▶ **Task**
What does the text about the Desperado drag boat say on these points?
1. Which fuel does the boat's engine drink?
2. How many boats have H.A. and Mike Murray raced together as crew members?
3. According to Murray, how many boats in the United States are without a transmission?

▶ **Page excerpt**
%%

The Desperado is a 1988 model Pro Outlaw boat with an $80,000 monstrous 2500 horsepower engine that propels driver and boat across the water at speeds of 170 mph. The engine drinks methanol alcohol.

The business (LIVE! photo/ Amanda Henson)

“I’ve been doing this for probably over 30 years,” said Mike Murray, one of the guys from Missouri, and the mechanical tuner for the Desperado. “I’ve been with several race teams and partners before. We won several championships with the other teams. It takes time to get everyone to gel; with our combination it’s different than anybody else.”

H.A. and Mike Murray have raced three boats together as crew members. The Desperado is the first time they have actually owned the drag boat they are racing.

“We got tired of people not wanting to do [things] the way we wanted to do it so we got our own boat,” H.A. said. “This is a 1988 model boat. Drag boats don’t get to be old if they’re not a good boat, if they don’t handle well they’re in the bottom of the lake. I think we’ve got the best driver and tuner in the pits.”

The team won the last two races where they competed. They were runners-up at the world finals last year and with good luck and the help of their sponsors, the team is feeling optimistic this season.  
One of the things that make the Desperado unique is that it has no transmission, which means it’s a lot harder to tune, and requires a team of skilled mechanics.

“There are two boats in the United States without a transmission, this is one of them,” Murray said. “It’s a lot harder to tune, it takes a tuning person to make it work. The props are a lot more critical to make work, but it’s more enjoyable for me.”

 Murray is not only a drag boat crew member, but has years of experience in the driver’s seat as well.  He has been racing drag boats for a good majority of his life, although not the Desperado.

 “I’ve never driven this particular boat, because of the price and cost of everything we have a driver to come in and do that,” Murray said smiling. “It makes it to where I’m freer to do my engine tuning.”

%%

▶ **Study material**
%%

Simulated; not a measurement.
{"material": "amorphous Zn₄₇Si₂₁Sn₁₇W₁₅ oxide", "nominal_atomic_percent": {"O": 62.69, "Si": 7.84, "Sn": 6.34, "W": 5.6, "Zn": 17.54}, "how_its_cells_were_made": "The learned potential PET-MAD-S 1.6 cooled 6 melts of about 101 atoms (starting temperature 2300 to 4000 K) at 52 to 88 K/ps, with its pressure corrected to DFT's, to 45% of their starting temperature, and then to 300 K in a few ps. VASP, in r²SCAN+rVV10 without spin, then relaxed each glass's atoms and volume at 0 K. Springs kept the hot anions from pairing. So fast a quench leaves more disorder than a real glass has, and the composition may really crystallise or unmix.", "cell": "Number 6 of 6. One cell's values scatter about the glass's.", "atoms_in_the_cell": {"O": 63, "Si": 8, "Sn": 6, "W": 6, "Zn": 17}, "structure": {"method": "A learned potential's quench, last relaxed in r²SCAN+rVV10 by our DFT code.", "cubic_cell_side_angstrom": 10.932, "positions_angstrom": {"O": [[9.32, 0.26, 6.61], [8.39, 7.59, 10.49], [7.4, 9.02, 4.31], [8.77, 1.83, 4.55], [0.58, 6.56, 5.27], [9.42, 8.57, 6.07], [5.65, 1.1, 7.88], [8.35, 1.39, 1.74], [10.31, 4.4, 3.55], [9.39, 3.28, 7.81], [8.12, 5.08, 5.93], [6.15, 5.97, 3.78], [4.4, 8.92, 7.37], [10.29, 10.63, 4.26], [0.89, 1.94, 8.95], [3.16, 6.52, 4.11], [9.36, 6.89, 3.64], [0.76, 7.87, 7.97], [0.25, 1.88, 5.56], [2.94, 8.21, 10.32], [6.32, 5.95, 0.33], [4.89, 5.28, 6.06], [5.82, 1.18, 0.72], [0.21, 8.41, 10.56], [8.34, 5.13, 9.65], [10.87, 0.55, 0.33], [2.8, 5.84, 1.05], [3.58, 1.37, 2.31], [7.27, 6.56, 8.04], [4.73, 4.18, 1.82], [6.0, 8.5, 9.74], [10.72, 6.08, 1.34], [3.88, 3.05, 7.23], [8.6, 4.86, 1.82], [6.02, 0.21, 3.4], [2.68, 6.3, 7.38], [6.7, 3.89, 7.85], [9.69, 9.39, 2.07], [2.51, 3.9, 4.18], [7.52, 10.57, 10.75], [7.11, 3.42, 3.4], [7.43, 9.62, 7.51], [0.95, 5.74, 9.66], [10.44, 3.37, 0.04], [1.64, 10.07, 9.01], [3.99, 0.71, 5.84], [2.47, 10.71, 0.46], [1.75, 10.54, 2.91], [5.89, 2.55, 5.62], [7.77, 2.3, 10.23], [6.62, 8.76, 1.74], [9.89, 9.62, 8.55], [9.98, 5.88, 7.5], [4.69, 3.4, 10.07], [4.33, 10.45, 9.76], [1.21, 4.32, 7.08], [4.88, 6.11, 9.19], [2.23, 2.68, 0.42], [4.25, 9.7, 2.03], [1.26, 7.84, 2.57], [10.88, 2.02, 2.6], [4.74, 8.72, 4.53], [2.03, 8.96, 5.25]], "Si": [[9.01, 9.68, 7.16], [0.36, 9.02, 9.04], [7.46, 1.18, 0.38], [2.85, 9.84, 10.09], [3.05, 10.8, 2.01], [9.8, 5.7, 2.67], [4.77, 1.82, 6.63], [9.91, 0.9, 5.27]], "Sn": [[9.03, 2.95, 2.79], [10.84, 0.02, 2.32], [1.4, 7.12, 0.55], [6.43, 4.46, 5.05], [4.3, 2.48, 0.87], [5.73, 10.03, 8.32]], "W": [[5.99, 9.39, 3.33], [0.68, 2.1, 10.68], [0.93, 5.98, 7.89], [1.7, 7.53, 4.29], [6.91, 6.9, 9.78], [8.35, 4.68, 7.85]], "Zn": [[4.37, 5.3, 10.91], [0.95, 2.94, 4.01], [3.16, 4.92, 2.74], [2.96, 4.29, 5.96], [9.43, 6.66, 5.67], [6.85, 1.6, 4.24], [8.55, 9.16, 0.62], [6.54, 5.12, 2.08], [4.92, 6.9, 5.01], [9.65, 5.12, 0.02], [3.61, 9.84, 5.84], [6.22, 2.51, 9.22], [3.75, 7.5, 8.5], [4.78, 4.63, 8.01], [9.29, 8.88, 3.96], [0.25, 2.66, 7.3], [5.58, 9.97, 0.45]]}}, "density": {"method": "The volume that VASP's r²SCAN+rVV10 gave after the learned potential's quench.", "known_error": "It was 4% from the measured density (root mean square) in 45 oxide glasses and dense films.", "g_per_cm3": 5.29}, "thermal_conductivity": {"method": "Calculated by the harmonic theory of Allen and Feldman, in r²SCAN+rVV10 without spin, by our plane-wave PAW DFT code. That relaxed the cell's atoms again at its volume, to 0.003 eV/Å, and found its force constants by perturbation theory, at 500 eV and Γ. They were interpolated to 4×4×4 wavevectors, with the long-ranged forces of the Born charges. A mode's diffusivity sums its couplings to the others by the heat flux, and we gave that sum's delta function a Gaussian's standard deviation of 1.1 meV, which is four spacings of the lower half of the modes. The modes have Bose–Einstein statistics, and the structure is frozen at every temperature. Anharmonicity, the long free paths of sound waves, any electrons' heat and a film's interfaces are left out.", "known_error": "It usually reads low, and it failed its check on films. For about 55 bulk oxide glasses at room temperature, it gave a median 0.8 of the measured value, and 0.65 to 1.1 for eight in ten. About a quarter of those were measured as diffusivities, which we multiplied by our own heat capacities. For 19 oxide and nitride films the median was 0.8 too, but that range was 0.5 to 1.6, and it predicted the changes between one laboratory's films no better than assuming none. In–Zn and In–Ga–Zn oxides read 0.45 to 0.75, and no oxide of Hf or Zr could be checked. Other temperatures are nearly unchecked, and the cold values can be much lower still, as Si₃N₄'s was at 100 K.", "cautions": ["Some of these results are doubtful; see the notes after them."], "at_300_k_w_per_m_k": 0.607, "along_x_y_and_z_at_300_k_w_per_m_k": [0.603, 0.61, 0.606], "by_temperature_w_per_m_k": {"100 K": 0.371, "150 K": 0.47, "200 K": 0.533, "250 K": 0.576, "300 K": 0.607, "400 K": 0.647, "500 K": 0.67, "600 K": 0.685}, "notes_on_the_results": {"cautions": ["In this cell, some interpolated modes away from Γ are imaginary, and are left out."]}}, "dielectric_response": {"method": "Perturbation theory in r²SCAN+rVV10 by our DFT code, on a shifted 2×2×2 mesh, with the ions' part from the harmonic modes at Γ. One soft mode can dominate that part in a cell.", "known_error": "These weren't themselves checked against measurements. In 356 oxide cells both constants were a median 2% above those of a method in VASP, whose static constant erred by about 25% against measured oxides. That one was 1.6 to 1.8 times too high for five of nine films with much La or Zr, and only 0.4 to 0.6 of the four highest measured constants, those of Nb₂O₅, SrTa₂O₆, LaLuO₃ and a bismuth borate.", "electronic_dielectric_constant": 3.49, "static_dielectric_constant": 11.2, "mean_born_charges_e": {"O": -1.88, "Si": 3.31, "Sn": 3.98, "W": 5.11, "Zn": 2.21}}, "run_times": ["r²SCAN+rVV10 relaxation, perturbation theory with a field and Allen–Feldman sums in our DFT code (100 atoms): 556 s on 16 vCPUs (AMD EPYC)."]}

%%
%%

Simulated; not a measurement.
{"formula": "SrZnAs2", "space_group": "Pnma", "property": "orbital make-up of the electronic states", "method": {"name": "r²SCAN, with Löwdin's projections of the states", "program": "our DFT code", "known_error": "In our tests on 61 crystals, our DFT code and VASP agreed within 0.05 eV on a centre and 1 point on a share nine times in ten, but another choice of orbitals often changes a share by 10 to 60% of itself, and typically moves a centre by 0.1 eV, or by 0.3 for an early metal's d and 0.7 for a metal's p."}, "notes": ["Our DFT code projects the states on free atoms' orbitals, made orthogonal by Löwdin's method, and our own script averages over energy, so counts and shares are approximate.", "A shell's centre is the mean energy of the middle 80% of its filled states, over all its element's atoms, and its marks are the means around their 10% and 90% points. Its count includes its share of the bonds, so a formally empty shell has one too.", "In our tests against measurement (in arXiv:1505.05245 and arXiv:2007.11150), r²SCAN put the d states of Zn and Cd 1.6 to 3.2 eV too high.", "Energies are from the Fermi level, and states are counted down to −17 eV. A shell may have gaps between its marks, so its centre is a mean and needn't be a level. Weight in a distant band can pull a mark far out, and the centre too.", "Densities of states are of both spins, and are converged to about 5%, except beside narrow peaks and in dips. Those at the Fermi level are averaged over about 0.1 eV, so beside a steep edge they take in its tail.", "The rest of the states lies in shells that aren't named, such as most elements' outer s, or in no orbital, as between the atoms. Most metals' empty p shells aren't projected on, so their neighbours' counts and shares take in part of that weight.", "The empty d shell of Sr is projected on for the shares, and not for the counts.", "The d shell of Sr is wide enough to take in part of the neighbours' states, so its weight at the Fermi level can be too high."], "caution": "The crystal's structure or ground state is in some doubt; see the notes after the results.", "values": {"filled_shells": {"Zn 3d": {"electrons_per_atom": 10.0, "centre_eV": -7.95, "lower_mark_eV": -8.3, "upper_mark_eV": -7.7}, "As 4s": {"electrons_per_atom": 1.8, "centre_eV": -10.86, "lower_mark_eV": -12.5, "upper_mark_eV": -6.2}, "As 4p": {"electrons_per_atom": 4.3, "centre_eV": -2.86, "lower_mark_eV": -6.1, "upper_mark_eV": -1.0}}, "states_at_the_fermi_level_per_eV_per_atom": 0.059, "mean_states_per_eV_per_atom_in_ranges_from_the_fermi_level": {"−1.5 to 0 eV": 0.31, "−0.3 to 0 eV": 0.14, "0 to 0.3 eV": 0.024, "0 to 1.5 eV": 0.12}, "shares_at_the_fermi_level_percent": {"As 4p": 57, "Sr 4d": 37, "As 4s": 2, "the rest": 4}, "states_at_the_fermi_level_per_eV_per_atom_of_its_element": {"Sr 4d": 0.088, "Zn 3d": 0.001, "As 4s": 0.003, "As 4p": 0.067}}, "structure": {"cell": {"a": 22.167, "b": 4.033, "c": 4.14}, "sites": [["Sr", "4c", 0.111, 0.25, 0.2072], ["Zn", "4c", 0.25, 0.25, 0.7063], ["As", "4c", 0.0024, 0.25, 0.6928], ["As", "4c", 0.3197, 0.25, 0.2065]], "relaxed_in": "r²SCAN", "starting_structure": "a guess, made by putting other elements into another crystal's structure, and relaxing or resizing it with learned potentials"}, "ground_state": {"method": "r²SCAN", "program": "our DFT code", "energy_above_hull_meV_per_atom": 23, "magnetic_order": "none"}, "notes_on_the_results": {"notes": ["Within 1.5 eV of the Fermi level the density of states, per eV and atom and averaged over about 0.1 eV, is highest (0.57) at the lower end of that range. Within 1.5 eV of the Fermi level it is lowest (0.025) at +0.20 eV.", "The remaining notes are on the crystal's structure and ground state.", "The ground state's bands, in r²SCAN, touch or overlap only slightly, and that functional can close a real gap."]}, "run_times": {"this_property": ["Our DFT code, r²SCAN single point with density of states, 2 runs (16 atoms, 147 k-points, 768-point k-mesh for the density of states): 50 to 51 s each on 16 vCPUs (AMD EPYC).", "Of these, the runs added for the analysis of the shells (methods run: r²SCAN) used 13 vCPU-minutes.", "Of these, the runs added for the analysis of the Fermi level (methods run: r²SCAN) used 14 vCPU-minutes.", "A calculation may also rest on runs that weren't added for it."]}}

%%

▶ **Your response**
1. Methanol alcohol.
2. Three.
3. Two.